Give each child a first (given) name. This is their actual name, that people will call them. 
Children take their family name from their parents. 
So children have two names. 

When you get married, the couple chooses a new name to be their family name. 
So they then have three names: Given name, parent's family name (as middle name), new family name. 

When/if they have their own children, the children take the new family name, and their given names...and so on.

Obviously this has lots of problems: just off the top of my head, there's the loss of continuity (family names don't go down through the generations) and it obviously substantially privileges marriage which some people may not like. But given that the people for who this is an issue are ones who are torn between their progressive values and the charms of tradition, the latter may not be such an issue. And the former is sort of the problem expressed as a positive, as it stands the male line keeps the name through the ages and the female just disappears all the time. 
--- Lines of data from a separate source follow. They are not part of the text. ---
First-principles data

tetragonal TiO2 (space group I4/mmm) / MACE-MPA-0 (machine-learned potential) / formation energy: -3.2 eV per atom; vs expt.: TiO2 (tetragonal (γ)): formation enthalpy -944 kJ/mol (298 K)
Pd4Ag5Sn3 (space group P3m1) / DFT (PBE) (remark: doubtful: it includes the strain energy of another functional's geometry) / formation energy: -0.2 eV per atom
orthorhombic Pd4Pt2Si3 (space group Amm2) / WC (remark: doubtful: it includes the strain energy of another functional's geometry) / formation energy: -0.7 eV per atom
3R-MoSSe (space group R3m) / PET-OMAD-S (machine-learned potential) (remark: doubtful: it includes the strain energy of another functional's geometry) / formation energy: -0.8 eV per atom
K4NaCl5 (space group I4/m) / MACE-MPA-0 (machine-learned potential) / formation energy: -2.0 eV per atom
triclinic In6Ga6As2PSb9 (space group P1) / DFT-LDA (remark: doubtful: it includes the strain energy of another functional's geometry) / formation energy: -0.1 eV per atom
monoclinic SnPb2Mg3Se6 (space group C2/m) / PET-OMat-S (machine-learned potential) / formation energy: -0.8 eV per atom
HfRhSi (space group P-62m) / PET-MAD-S 1.6 (machine-learned potential) / formation energy: -1.1 eV per atom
Simulation summary

* Rb3Np2O5F2 (Cmmm), 237Np Mössbauer spectrum: r²SCAN average isomer shift relative to NpAl₂ -22 mm/s
* KNp2S4 (P2/m), 237Np Mössbauer spectrum: r2SCAN+rVV10 average isomer shift relative to NpAl₂ 8 mm/s
* NpZrO₃ (Pmc2₁), 237Np Mössbauer parameters: r²SCAN average isomer shift relative to NpAl₂ 25 mm/s
* Cs₄LiNp₃O₁₂ (I4/mmm), 237Np Mössbauer parameters: r²SCAN average isomer shift relative to NpAl₂ -62 mm/s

Crystal & System & Theory & Calculated band gap [eV] \\
\hline
As$_{2}$Te$_{3}$ & two-dimensional (2D) nanosheet, uniaxial strain of -0.75% parallel to the shortest primitive vector & GGA-PBEsol & 0.65 \\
Simulation summary

At the LDA level, Pb2Ti4O9ClF (#8) shows an average volume per atom of 13.1 Å3/atom.

At the r2SCAN level, BaCuSn2 (Cmcm) shows an average volume per atom of 27.4 Å3/atom.

According to SevenNet-l3i5 (machine-learned potential), CoPd2Ni4 (R3m) has an average volume per atom of 12.3 Å3/atom.

According to r²SCAN+D3(BJ), SnAs (P63/mmc) has an average volume per atom of 23.8 Å3/atom.

According to PBEsol, Cr4AuGeC2 (P-6m2) has an average volume per atom of 11.1 Å3/atom.

According to OFR2, Mg2YAg (#44) has an average volume per atom of 21.6 Å3/atom.

At the PBEsol level, Sn2SbTeSe3 (#5) shows an average volume per atom of 29.0 Å3/atom.

At the r2SCAN level, Hf5Ru4In (#123) shows an average volume per atom of 17.9 Å3/atom.

Measurements on NaMgSb (P4/nmm) find a volume of 27.57 Å³/atom (diffraction). According to SevenNet-l3i5 (machine-learned potential), NaMgSb (#129) has an average volume per atom of 27.8 Å3/atom.

Measurements on Li2CdGeS4 (Pmn21) find a volume of 21.10 Å³/atom (296 K, diffraction). At the SevenNet-l3i5 (machine-learned potential) level, Li2CdGeS4 (#31) shows an average volume per atom of 21.9 Å3/atom.

At the r2SCAN level, V4Ni5 (I4/mmm) shows an average volume per atom of 11.6 Å3/atom.

At the HSE06 level, BaPb3Se3S (#139) shows an average volume per atom of 30.5 Å3/atom.

According to r2SCAN, Ni3RhAg2Cu6 (#107) has an average volume per atom of 12.4 Å3/atom.

At the mBEEF level, ScPtCuSn (#216) shows an average volume per atom of 16.7 Å3/atom.

According to PBEsol, Ni5Al2In (#65) has an average volume per atom of 12.2 Å3/atom.

According to PBEsol, Ru3Co5 (#25) has an average volume per atom of 11.5 Å3/atom.

According to rVV10, NiNb2S4Se2 (#12) has an average volume per atom of 20.4 Å3/atom.

Measurements on Fe3Ge (P63/mmc) find a volume of 12.21 Å³/atom (diffraction). At the SevenNet-0 (machine-learned potential) level, Fe3Ge (#225) shows an average volume per atom of 11.8 Å3/atom.

At the r²SCAN+D3(BJ) level, LuSbI6 (C2) shows an average volume per atom of 41.9 Å3/atom.

At the PET-MAD-S 1.6 (machine-learned potential) level, Li2CdGe (#225) shows an average volume per atom of 16.3 Å3/atom.

According to HSE06, Cu2ZnGeS2Se2 (P1) has an average volume per atom of 20.4 Å3/atom.

According to PBEsol, Ti3ZnAl2 (#123) has an average volume per atom of 15.4 Å3/atom.

As measured, BaGe2 (I41/amd) has a volume of 27.93 Å³/atom (diffraction). According to PBEsol, BaGe2 (#191) has an average volume per atom of 27.2 Å3/atom.

When PtZn (P4/mmm) is measured, the volume is 14.40 Å³/atom (diffraction). At the LDA level, PtZn (#59) shows an average volume per atom of 13.8 Å3/atom.

According to HSE06, NaLiZnTe2 (#156) has an average volume per atom of 26.5 Å3/atom.

According to PBEsol, ordered InTe0.4Se0.2S0.4 (#166) has an average volume per atom of 25.2 Å3/atom.

At the HSE06 level, AlMgZnSbO6 (#146) shows an average volume per atom of 10.0 Å3/atom.

According to PBEsol, ordered FeCoPd2As0.5P1.5 (#42) has an average volume per atom of 12.6 Å3/atom.

According to r2SCAN, Ba2Pt3Cu (#166) has an average volume per atom of 20.9 Å3/atom.

At the HSE06 level, Mn5PtC2 (#71) shows an average volume per atom of 12.5 Å3/atom.

At the PBEsol level, Sc2In2Al3N7 (#8) shows an average volume per atom of 10.5 Å3/atom.

According to MACE-MPA-0 (machine-learned potential), NbAu5 (#10) (remark: doubtful: it relaxed to a cell whose proportions differ from the given one's by over 8%) has an average volume per atom of 18.1 Å3/atom.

Anyhoo, I don't expect that anyone would actually do this, but I kinda like it --> especially that it gives the opportunity to actively found a new family with a new identity. 

Oh, and you could follow the Russian practice of identifying people by their first & second names in formal settings , so that you don't have a problem with names changing over a lifetime (i.e. your name since childhood stays your work name, even if you take a new family name). 

P.S. Nobody freak out, I realise I'm the only one keeping my family name going and I have no intention to drop it...

1 comment:

Brenda Harrison said...

Ah the burden of being the last male carrying the family name ... your solution is interesting. Geneology is going to be a much more difficult project in years to come. Then there is the example of your own family where no males in one generation meant your great great aunts got names like Henrietta, Roberta, Williamina ... but your great-grandmother was, in fact, given her mother's surname as her middle name - she was Annie McDonald Halliday - always known as Annie Mac - which I thought was kinda cool.